1962 Gibson GA5 Skylark 5w Tube Amp

I bought this Skylark off of the son-in-law and daughter of the original owner. Its transformers and speaker date it to 1962 and it's entirely original except for the 3-prong cord (with generous length) that I added and a replacement knob for the volume. It was a bit grungy when it arrived but cleaned-up beautifully. I'm very much not used to seeing amps from this era clean up this well, to be honest.

Its advantages? It's "tweed Champ" in character, lightweight at about 11 lbs, smallish, has a pine cabinet, and looks great. After swapping-in the 3-prong cable, I fired it up and played it for a while and let it "cook in" for 4 or 5 hours while I was doing tidying-up around the shop. All of its original components are doing just fine and there was no need to replace anything on the board.

I (criminally) Sharpied the tube types on the back of the chassis for the next guy swapping tubes, but the original ones are all good. During cleaning some lost their labels but they are all Raytheon tubes except for a single RCA (the 6EU7). When I installed the 3-prong cable I clipped the "death cap," of course, but did leave it inside but disconnected -- only hooked to the ground side. I figured someone down the line might want to see it.

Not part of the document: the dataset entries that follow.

zinc-blende GaN was studied in GFN1-xTB (tight binding), where its volume equals 12.9 Å³/atom. Experiment gives GaN (P63mc) a volume of 11.52 Å³/atom (diffraction).
AgPO$_2$H$_2$ in C2/m was studied in PBE+D3(BJ), where its mean distance from the Ag site to its 4 nearest neighbours equals 2.356 Å.
Within PBE, Au7Ag3Sn2Bi3 in P3m1 (at 1.5 GPa) is found to have a lattice constant a of 4.617 Å, a lattice constant c of 18.96 Å, a density of 12.18 g/cm³, a mean distance to the nearest neighbour of 2.852 Å, a shortest distance from Sn to its first shell of neighbours of 2.823 Å and a longest distance from Sn to its first shell of neighbours of 3.304 Å.
HfSnSi$_2$O$_8$ in I$\bar{4}$m2 was studied in r2SCAN, where its mean electron effective mass equals 0.45 m_e.
Ti$_4$GeSi$_7$ in C2 (-3% strain applied along the [001] axis) was studied in PBEsol, where its lattice constant a equals 4.828 Å, its lattice constant b equals 8.244 Å, its lattice constant c equals 8.275 Å, its density equals 4.645 g/cm³, its mean distance to the nearest neighbour equals 2.478 Å and its shortest distance from Si to its first shell of neighbours equals 2.453 Å.
orthorhombic PtSi ((001) plane strained biaxially by -1.5%) was studied in PBEsol, where its longest distance from Si to its first shell of neighbours equals 2.811 Å and its strain normal to the (001) plane equals 1.515 %.
Within PBE, NbMo$_3$ in Cmmm (remark: without LO-TO splitting) is found to have a highest zone-center phonon frequency of 253 cm-1.
Within PBE, H$_4$MgO$_2$BrCl in Cm is found to have a mean distance from the Mg site to its 2 nearest neighbours of 2.041 Å.
Within PBE+D3(BJ), BiSbTe$_3$ in R3m (-2.25% biaxial strain in (0001), no Poisson relaxation) is found to have a lowest optical phonon at the zone centre (negative if imaginary) of 50.06 cm⁻¹.
hexagonal LiO in P6$_3$/mmc was studied in RPBE, where its calculated band gap equals 2.34 eV. In the lab, it shows an optical gap of 3.0 eV (powder, 295 K, UV/Vis diffuse reflectance).
Within LDA, CoNiSi$_2$ in P4mm (at the lattice parameters of PtNiSi$_2$) is found to have a mean distance to the nearest neighbour of 2.396 Å and a mean distance from the Co site to its 6 nearest neighbours of 2.427 Å.
Within r2SCAN, Na$_2$Zn$_2$O$_3$ in P2$_1$/c is found to have a shortest distance from Zn to its first shell of neighbours of 1.942 Å and a longest distance from Zn to its first shell of neighbours of 2.044 Å.
Within PET-OMAD-S (machine-learned potential), InAlTe$_3$ in P6$_3$/mmc is found to have a formation energy of -0.17 eV/atom.
Within PBE, orthorhombic Bi$_2$SiO$_5$ in Cmc2$_1$ is found to have a volume of 14.5 Å³/atom.
Within PBE, ZrRuSi in P-62m (-3% biaxial strain in the (0001) plane, other dimensions held) is found to have a density of states within about 0.2 eV of the Fermi level of 0.436 states/eV per atom, an energy relative to the unstrained cell of 43.21 meV/atom and a mean in-plane stress, positive in tension of -15.45 GPa.
2H-WSe$_2$ (shear strain of +3% between the [1$\bar{1}$00] and [0001] directions) was studied in PBE+D3(BJ), where its hole mass (harmonic mean over directions) equals 0.829 m_e, its energy relative to the unstrained cell equals 1.268 meV/atom and its shear stress equals 0.661 GPa. Experimentally, WSe2 (1H monolayer, P63/mmc) has a hole mass of 0.4 m_e (monolayer, doped, scanning SET compressibility).
Within LDA, CdFeO$_2$ in P4/mmm is found to have a bulk modulus of 161 GPa.
Within LDA, HfTa$_2$C$_2$Si in P3m1 (remark: doubtful: it includes the strain energy of another functional's geometry) is found to have a formation energy of -0.62 eV/atom.
Within PBEsol, LiNbO$_3$ in P4mm is found to have a lattice constant a of 3.899 Å, a lattice constant c of 4.088 Å, a density of 3.950 g/cm³ and a mean distance to the nearest neighbour of 1.924 Å. When LiNbO3 (trigonal, R3c) is measured, the density is 4.64 g/cm³ (X-ray density).
Within HSE06, PbSrHf$_2$O$_6$ in P$\bar{6}$m2 (at the lattice parameters of PbSrPt$_2$O$_6$) is found to have a calculated band gap of 3.91 eV.
CuCo$_7$ in P4/mmm ((001) plane strained biaxially by -1%) was studied in MACE-MPA-0 (machine-learned potential), where its volume equals 10.9 Å³/atom.
An isolated sheet of InS (at the lattice parameters of InSe) was studied in HSE06@PBE, where its ionization energy equals 6.61 eV.
Co2NiCu2 in Imm2 was studied in MACE-MPA-0 (machine-learned potential) (remark: without LO-TO splitting), where its highest zone-center phonon frequency equals 250 cm-1.
Cu$_2$AuAl in Fm$\bar{3}$m was studied in PET-OMat-S (machine-learned potential), where its lowest optical phonon at the zone centre (negative if imaginary) equals 145.3 cm⁻¹.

Calculated properties

r2SCAN gives Ti8C3N4 in C2/m a λ × mean-squared phonon energy from r2SCAN (SOC correction included, if any) of 722 meV² and a logarithmic average phonon frequency ω_log in r2SCAN, including any spin-orbit correction of 40.9 meV.
r2SCAN gives Ti₂Al₃ in P4/m a λ × mean-squared phonon energy from r2SCAN (SOC correction included, if any) of 246 meV² and a logarithmic average phonon frequency ω_log in r2SCAN, including any spin-orbit correction of 26.8 meV.
r2SCAN predicts that Sc₂Mg₃Ni₂ in Cmmm has a λ × mean-squared phonon energy from r2SCAN (SOC correction included, if any) of 122 meV², a logarithmic average phonon frequency ω_log in r2SCAN, including any spin-orbit correction of 16.0 meV and a thermodynamic critical field Hc at 0 K of 0 mT.
r2SCAN predicts that Dy2MgSi2 in P4/mbm has a λ × mean-squared phonon energy from r2SCAN (SOC correction included, if any) of 136 meV² and an Allen–Dynes logarithmic average frequency of 19.7 meV.
r2SCAN gives YPd₅As in P4/mmm a λ × mean-squared phonon energy from r2SCAN (SOC correction included, if any) of 56 meV² and a logarithmic average phonon frequency ω_log in r2SCAN, including any spin-orbit correction of 13.1 meV.
r2SCAN gives La₂Zn₃Al₆ in P6̄2m a λ × mean-squared phonon energy from r2SCAN (SOC correction included, if any) of 138 meV² and a logarithmic average phonon frequency ω_log in r2SCAN, including any spin-orbit correction of 18.8 meV.
r2SCAN gives Zr2Nb2C3 in C2/m a λ × mean-squared phonon energy from r2SCAN (SOC correction included, if any) of 633 meV² and a logarithmic average phonon frequency ω_log in r2SCAN, including any spin-orbit correction of 33.3 meV.
r2SCAN gives BaSr₂Ag₄ in Immm a λ × mean-squared phonon energy from r2SCAN (SOC correction included, if any) of 19 meV² and a logarithmic average phonon frequency ω_log in r2SCAN, including any spin-orbit correction of 7.9 meV.
r2SCAN gives CoAl₅ in I4/mcm a λ × mean-squared phonon energy from r2SCAN (SOC correction included, if any) of 234 meV² and a logarithmic average phonon frequency ω_log in r2SCAN, including any spin-orbit correction of 23.5 meV.
r2SCAN predicts that α-titanium aluminum carbide 312 has a λ × mean-squared phonon energy from r2SCAN (SOC correction included, if any) of 410 meV² and an Allen–Dynes logarithmic average frequency of 37.2 meV.
r2SCAN predicts that Ti2CuSi2 in C2/m has a λ × mean-squared phonon energy from r2SCAN (SOC correction included, if any) of 238 meV² and a logarithmic average phonon frequency ω_log in r2SCAN, including any spin-orbit correction of 23.9 meV.
Eliashberg theory (on r²SCAN's linear response, with PBEsol's spin-orbit correction) predicts that Sn₄Sb₂P in R3̄m has a λ × mean-squared phonon energy from r2SCAN (SOC correction included, if any) of 111 meV² and a logarithmic average phonon frequency ω_log in r2SCAN, including any spin-orbit correction of 10.6 meV.
Eliashberg theory (on r²SCAN's linear response, with PBEsol's spin-orbit correction) gives KAuSn in C2/m a λ × mean-squared phonon energy from r2SCAN (SOC correction included, if any) of 43 meV² and a logarithmic average phonon frequency ω_log in r2SCAN, including any spin-orbit correction of 7.1 meV.
Eliashberg theory (on r²SCAN's linear response, with PBEsol's spin-orbit correction) gives Sn₄Sb₃ in R3̄m a λ × mean-squared phonon energy from r2SCAN (SOC correction included, if any) of 56 meV² and a logarithmic average phonon frequency ω_log in r2SCAN, including any spin-orbit correction of 9.3 meV.
r2SCAN predicts that Sc₄N₃ in R3̄m has a λ × mean-squared phonon energy from r2SCAN (SOC correction included, if any) of 399 meV² and a logarithmic average phonon frequency ω_log in r2SCAN, including any spin-orbit correction of 41.0 meV.
Eliashberg theory (on r²SCAN's linear response, with PBEsol's spin-orbit correction) predicts that tetratin triphosphide in R3̄m has a λ × mean-squared phonon energy from r2SCAN (SOC correction included, if any) of 190 meV² and a logarithmic average phonon frequency ω_log in r2SCAN, including any spin-orbit correction of 15.6 meV.
r2SCAN predicts that Sc3Zn3N in Fd-3m has a λ × mean-squared phonon energy from r2SCAN (SOC correction included, if any) of 206 meV² and an Allen–Dynes logarithmic average frequency of 23.3 meV.
Eliashberg theory (on r²SCAN's linear response, with PBEsol's spin-orbit correction) predicts that Mg₅Tl₂ in Ibam has a λ × mean-squared phonon energy from r2SCAN (SOC correction included, if any) of 106 meV² and a logarithmic average phonon frequency ω_log in r2SCAN, including any spin-orbit correction of 9.8 meV.
Eliashberg theory (on r²SCAN's linear response, with PBEsol's spin-orbit correction) gives TaSe in R-3m a λ × mean-squared phonon energy from r2SCAN (SOC correction included, if any) of 84 meV² and an Allen–Dynes logarithmic average frequency of 9.6 meV.
r2SCAN predicts that bcc calcium has a λ × mean-squared phonon energy from r2SCAN (SOC correction included, if any) of 29 meV² and a logarithmic average phonon frequency ω_log in r2SCAN, including any spin-orbit correction of 7.5 meV.
Eliashberg theory (on r²SCAN's linear response, with PBEsol's spin-orbit correction) gives PbLaO in P4/nmm a λ × mean-squared phonon energy from r2SCAN (SOC correction included, if any) of 64 meV² and a logarithmic average phonon frequency ω_log in r2SCAN, including any spin-orbit correction of 5.2 meV.
Eliashberg theory (on r²SCAN's linear response, with PBEsol's spin-orbit correction) predicts that Sc₄HgS₂ in Cmcm has a λ × mean-squared phonon energy from r2SCAN (SOC correction included, if any) of 189 meV² and a logarithmic average phonon frequency ω_log in r2SCAN, including any spin-orbit correction of 15.6 meV.
r2SCAN predicts that Li₅Ba₃Cu₂ in P4/mbm has a λ × mean-squared phonon energy from r2SCAN (SOC correction included, if any) of 73 meV² and an Allen–Dynes logarithmic average frequency of 9.3 meV.
Eliashberg theory (on r²SCAN's linear response, with PBEsol's spin-orbit correction) gives Zr4AsTe5 in C2/m a λ × mean-squared phonon energy from r2SCAN (SOC correction included, if any) of 83 meV² and a logarithmic average phonon frequency ω_log in r2SCAN, including any spin-orbit correction of 9.8 meV.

At the optPBE-vdW level, antiperovskite Sr₃SnO (No. 221) (uniaxial strain ∥ [001]: +1.6%) (remark: without LO-TO splitting) shows a top zone-centre optical mode of 252 cm⁻¹.

According to SevenNet-0 (machine-learned potential), Ba₂CaF₆ (No. 71) (remark: without LO-TO splitting) has a top zone-centre optical mode of 313 cm⁻¹.

According to r2SCAN, chalcopyrite CdGeP2 (I-42d) (-0.5% uniaxial strain along [001]) (remark: without LO-TO splitting) has a top zone-centre optical mode of 384 cm⁻¹.

According to HSEsol, Hf2PdSi2 (Immm) (at 4.5 GPa) (remark: without LO-TO splitting) has a top zone-centre optical mode of 488 cm⁻¹.

According to r2SCAN, Pt₂Te (No. 194) (uniaxial strain ∥ [11̄00]: +1.5%) (remark: without LO-TO splitting) has a top zone-centre optical mode of 163 cm⁻¹.

At the PBEsol level, Nb₅In (No. 123) (remark: without LO-TO splitting) shows a top zone-centre optical mode of 225 cm⁻¹.

According to MACE-MPA-0+D3(BJ) (machine-learned potential), wurtzite BN (+3.38% shear, axes [11̄00] and [112̄0]) (remark: without LO-TO splitting) has a top zone-centre optical mode of 1097 cm⁻¹. In experiments on unstrained BN (hexagonal, AA' stacking, P63/mmc), the highest zone-centre phonon is 1367 cm⁻¹ (infrared spectroscopy).

According to optB88-vdW, half-Heusler NbIrGe (remark: without LO-TO splitting) has a top zone-centre optical mode of 214 cm⁻¹.

According to r2SCAN+D3(BJ), Al4O4I3Br (Cm) (remark: without LO-TO splitting) has a top zone-centre optical mode of 690 cm⁻¹.

According to MACE-MPA-0 (machine-learned potential), Pd₂CuSn₄ (No. 166) (under biaxial strain of -0.8% in the (101̄0) plane) (remark: without LO-TO splitting) has a top zone-centre optical mode of 196 cm⁻¹.

According to PBEsol, Zr₃Ru₂NbN₆ (No. 156) (remark: without LO-TO splitting) has a top zone-centre optical mode of 621 cm⁻¹.

At the PBEsol level, Nb5MoC3N3 (P3m1) (remark: without LO-TO splitting) shows a top zone-centre optical mode of 729 cm⁻¹.

According to PET-OMat-S (machine-learned potential), Sr2CaIn3Bi6 (C2/m) (+4.5% shear strain between [001] and [010]) (remark: without LO-TO splitting) has a top zone-centre optical mode of 153 cm⁻¹.

At the HSE06 level, L12 Pt3Pb (Pm-3m) (remark: without LO-TO splitting) shows a top zone-centre optical mode of 156 cm⁻¹.

At the r2SCAN level, V₂Ru₃Zn (No. 123) (uniaxial strain ∥ [001]: -0.8%) (remark: without LO-TO splitting) shows a top zone-centre optical mode of 325 cm⁻¹.

According to r2SCAN, Li2MgHgF6 (R3) (remark: without LO-TO splitting) has a top zone-centre optical mode of 449 cm⁻¹.

According to BEEF-vdW, SrNiCuGa (No. 160) (remark: without LO-TO splitting) has a top zone-centre optical mode of 218 cm⁻¹.

At the MACE-MPA-0 (machine-learned potential) level, Sc₂NiAl₈ (No. 123) (remark: without LO-TO splitting) shows a top zone-centre optical mode of 351 cm⁻¹.

According to PET-OMAD-S (machine-learned potential), Ca₂Rh₃As (No. 166) (remark: without LO-TO splitting) has a top zone-centre optical mode of 278 cm⁻¹.

At the PBEsol level, Cu₂SOH₂ (No. 31) (remark: without LO-TO splitting) shows a top zone-centre optical mode of 3552 cm⁻¹.

At the rVV10 level, CoTeI (No. 59) (pressurized to 3 GPa) (remark: without LO-TO splitting) shows a top zone-centre optical mode of 241 cm⁻¹.

At the PBEsol level, chalcopyrite LiInTe₂ (remark: without LO-TO splitting) shows a top zone-centre optical mode of 329 cm⁻¹.

At the HSE06 level, Ba₂SrCd₂ (No. 164) (remark: without LO-TO splitting) shows a top zone-centre optical mode of 104 cm⁻¹.

According to PBEsol, ordered K₀.₅Na₀.₅ZnBi (No. 99) (remark: without LO-TO splitting) has a top zone-centre optical mode of 163 cm⁻¹.

At the PET-OMAD-S (machine-learned potential) level, HfSn₂PtS₈ (No. 12) (under biaxial strain of -1.5% in the (100) plane) (remark: without LO-TO splitting) shows a top zone-centre optical mode of 329 cm⁻¹.

According to optB88-vdW, 3R-ScCuO₂ (under biaxial strain of +0.5% in the (112̄0) plane) (remark: without LO-TO splitting) has a top zone-centre optical mode of 664 cm⁻¹.

According to PBEsol, YGaN₂ (No. 10) (constrained to the ScGaN₂ lattice) (remark: without LO-TO splitting) has a top zone-centre optical mode of 828 cm⁻¹.

According to rVV10, ordered MoS₀.₅Se₁.₅ (No. 164) (constrained to the Ti₂SSe₃ lattice) (remark: without LO-TO splitting) has a top zone-centre optical mode of 316 cm⁻¹.

According to PBEsol, CeCoGe₃ (No. 107) (uniaxial strain ∥ [100]: -0.5%) (remark: without LO-TO splitting) has a top zone-centre optical mode of 316 cm⁻¹.

At the PBEsol level, RbRhSe2 (R-3m) (remark: without LO-TO splitting) shows a top zone-centre optical mode of 234 cm⁻¹.

At the PBEsol level, Sr₂Mn₂OSe₂F₂ (No. 139) (pressurized to 12 GPa) (remark: without LO-TO splitting) shows a top zone-centre optical mode of 544 cm⁻¹.

At the r2SCAN level, ordered Cs₀.₂₅K₀.₂₅Rb₀.₅LiTe (No. 107) (under biaxial strain of -1.5% in the (001) plane) (remark: without LO-TO splitting) shows a top zone-centre optical mode of 325 cm⁻¹.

Tonewise, fat and loud pickups will drive this into bluesy or garage-rock distortion nicely when it's cranked but right up until about 6 or 7 with most pickups you will have a clean sound. The original speaker is in good order but I did find that it "farted out" a little on low notes while using guitars with big, wide-sounding pickups with a lot of low end so I (carefully) stuffed a little bit of foam dampening material under each "leg" of the speaker housing to just lightly-damp the very lip of the cone and bring the low-end under control. It worked like a charm, sounds great and more consistent, now, and is easily-reversible. 

As far as wear and tear -- the tolex does have a little bit of dust/built-in grunge around the handle area (not obvious) and, of course, the plastic Gibson logo is damaged on the grill.